Paper detail

Convergent finite difference methods for one-dimensional fully nonlinear second order partial differential equations

This paper develops a new framework for designing and analyzing convergent finite difference methods for approximating both classical and viscosity solutions of second order fully nonlinear partial differential equations (PDEs) in 1-D. The goal of the paper is to extend the successful framework of monotone, consistent, and stable finite difference methods for first order fully nonlinear Hamilton-Jacobi equations to second order fully nonlinear PDEs such as Monge-Ampère and Bellman type equations. New concepts of consistency, generalized monotonicity, and stability are introduced; among them, the generalized monotonicity and consistency, which are easier to verify in practice, are natural extensions of the corresponding notions of finite difference methods for first order fully nonlinear Hamilton-Jacobi equations. The main component of the proposed framework is the concept of "numerical operator", and the main idea used to design consistent, monotone and stable finite difference methods is the concept of "numerical moment". These two new concepts play the same roles as the "numerical Hamiltonian" and the "numerical viscosity" play in the finite difference framework for first order fully nonlinear Hamilton-Jacobi equations.
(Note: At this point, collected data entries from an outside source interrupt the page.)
Computed values

According to hybrid DFT (HSE06), Cu2Al2SSe3 (C2) has a lattice constant a of 12.19 Å, a lattice constant b of 5.568 Å, a lattice constant c of 5.555 Å, a density of 4.435 g/cm³, a mean distance to the nearest neighbour of 2.333 Å and a β of the conventional cell of 116.7 °. According to DFT (PBEsol), Sc3Ga2N5 (C2/m) has a bulk modulus of 214 GPa. According to MGGAC, RbBaAs (#129) (remark: doubtful) has a hole mass (harmonic mean over directions) of 1.974 m_e. According to DFT (PBEsol), Al₃P₂As (#156) ((0001) in-plane biaxial strain of +0.75%) has an energy relative to the unstrained cell of 1.286 meV/atom and a mean in-plane stress, positive in tension of 1.301 GPa. At the DFT (LDA) level, GaB₂P₃ (#156) ((0001) in-plane biaxial strain of -0.8%) shows an energy relative to the unstrained cell of 1.623 meV/atom. At the BLYP level, MgY₂GeO₆ (#148) shows an electron effective mass of 0.58 m_e. At the AM05 level, BaLaNO (#160) shows an elastic constant C44 of 16.09 GPa. At the PET-OMat-S+D3(BJ) (machine-learned potential) level, CaSnS₃ (#62) shows a volume of 22.0 Å³/atom. At the SevenNet-0 (machine-learned potential) level, MgLaAgGe₂ (#22) shows a highest zone-centre vibration of the computed cell of 249.5 cm⁻¹. At the r2SCAN+SOC level, Ba2SrMgS4 (P2/m) shows an electron effective mass of 0.46 m_e. According to DFT (r2SCAN), TaVC₂ (#59) has a formation energy of -0.63 eV/atom. According to r2SCAN+rVV10, In₃AlP₄ (#160) (remark: doubtful: it includes the strain energy of another functional's geometry) has a formation energy of -0.42 eV/atom. At the HSE06+D3(BJ) level, Ti₃Sn₂S₅Se₅ (#156) (4 GPa) shows a density of states within about 0.4 eV of the Fermi level of 0.114 states/eV per atom. At the SG4 level, CaCu₂Sn₂ (#12) shows a formation energy of -0.37 eV/atom. According to PET-OMat-S (machine-learned potential), ScPdCu₂Ni₂ (#44) has a bulk modulus of 148 GPa. According to DFT (PBEsol), Sr₂CaMoO₆ (#12) has a hole mass (harmonic mean over directions) of 2.920 m_e, a shear modulus (Hill average) of 50.17 GPa, a Young's modulus (Hill average) of 132.5 GPa, a Poisson's ratio (Hill average) of 0.320 and a longitudinal speed of sound in a polycrystal of 6.177 km/s. According to HSEsol, B₂NP (#31) has a volume of 8.4 Å³/atom. At the DFT (r2SCAN) level, Cu6TaVTe8 (P-4m2) shows a volume of 26.1 Å³/atom. At the DFT (r2SCAN) level, Cd₄Hg₂SSe₅ (#156) (remark: without LO-TO splitting) shows a highest zone-center phonon of 258 cm-1. According to hybrid DFT (HSE06), Ru2CoAl4 (R-3m) (remark: without LO-TO splitting) has a highest zone-center phonon of 355 cm-1. According to PET-OMat-S (machine-learned potential), WPt2Ni (I4/mmm) has a bulk modulus of 261 GPa. At the DFT (PBEsol) level, YInGa₂N₄ (#82) ((001) in-plane biaxial strain of -1.2%) shows a calculated smallest direct gap of 1.624 eV. At the PET-OMat-S (machine-learned potential) level, Ca₂Pd₃ (#71) shows a shear modulus (Hill average) of 23.55 GPa, a Young's modulus (Hill average) of 63.57 GPa, a Poisson's ratio (Hill average) of 0.349, a longitudinal speed of sound in a polycrystal of 4.068 km/s, a transverse speed of sound in a polycrystal of 1.957 km/s and an elastic Debye temperature of 235.3 K. At the MS2 level, RbMgP (P4/nmm) (on the lattice of KMgP) shows a calculated band gap of 2.08 eV.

Within r²SCAN, Zr₃RhNi₂Ga₃ in P6̄2m, no. 189 is found to have a density of states within about 0.2 eV of the Fermi level of 0.508 states/eV per atom.
Within PET-OMAD-S (machine-learned potential), an Al₂PAs(112̄0) slab in R3̄m, no. 166 (slab thickness = 9.0 Å) is found to have a surface energy of 0.92 J/m2.
Te substituting for P in HfTiAsP in P63mc (1 in 8) was studied in AM05, where its density of states within about 0.4 eV of the Fermi level equals 0.379 states/eV per atom.
ScAlO₃ in P2₁/m, no. 11 was studied in mTASK (remark: doubtful), where its hole mass (harmonic mean over directions) equals 2.516 m_e.
a Sr₂PtNiO₆(112̄0) slab in R3̄, no. 148 (slab thickness = 8.3 Å) was studied in GGA-PBEsol, where its density of states within about 0.2 eV of the Fermi level equals 0.900 states/eV per atom.
Within HSE12, a WTiO₄(110) slab in I4₁md, no. 109 (slab thickness = 4.7 Å) is found to have an ionization potential of 5.12 eV.
Within BEEF-vdW, a Bi-on-Ti substitution (7-fold site) in Ti₅Se₄ in I4/m, no. 87 (doped with 6.67% bismuth) is found to have a density of states within about 0.4 eV of the Fermi level of 0.756 states/eV per atom.
Sr₃InO in Pm3̄m, no. 221 was studied in HSE12s, where its density of states within about 0.4 eV of the Fermi level equals 0.560 states/eV per atom.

In the paper, two classes of consistent and monotone finite difference methods are proposed for second order fully nonlinear PDEs. The first class contains Lax-Friedrichs-like methods which also are proved to be stable and the second class contains Godunov-like methods. Numerical results are also presented to gauge the performance of the proposed finite difference methods and to validate the theoretical results of the paper.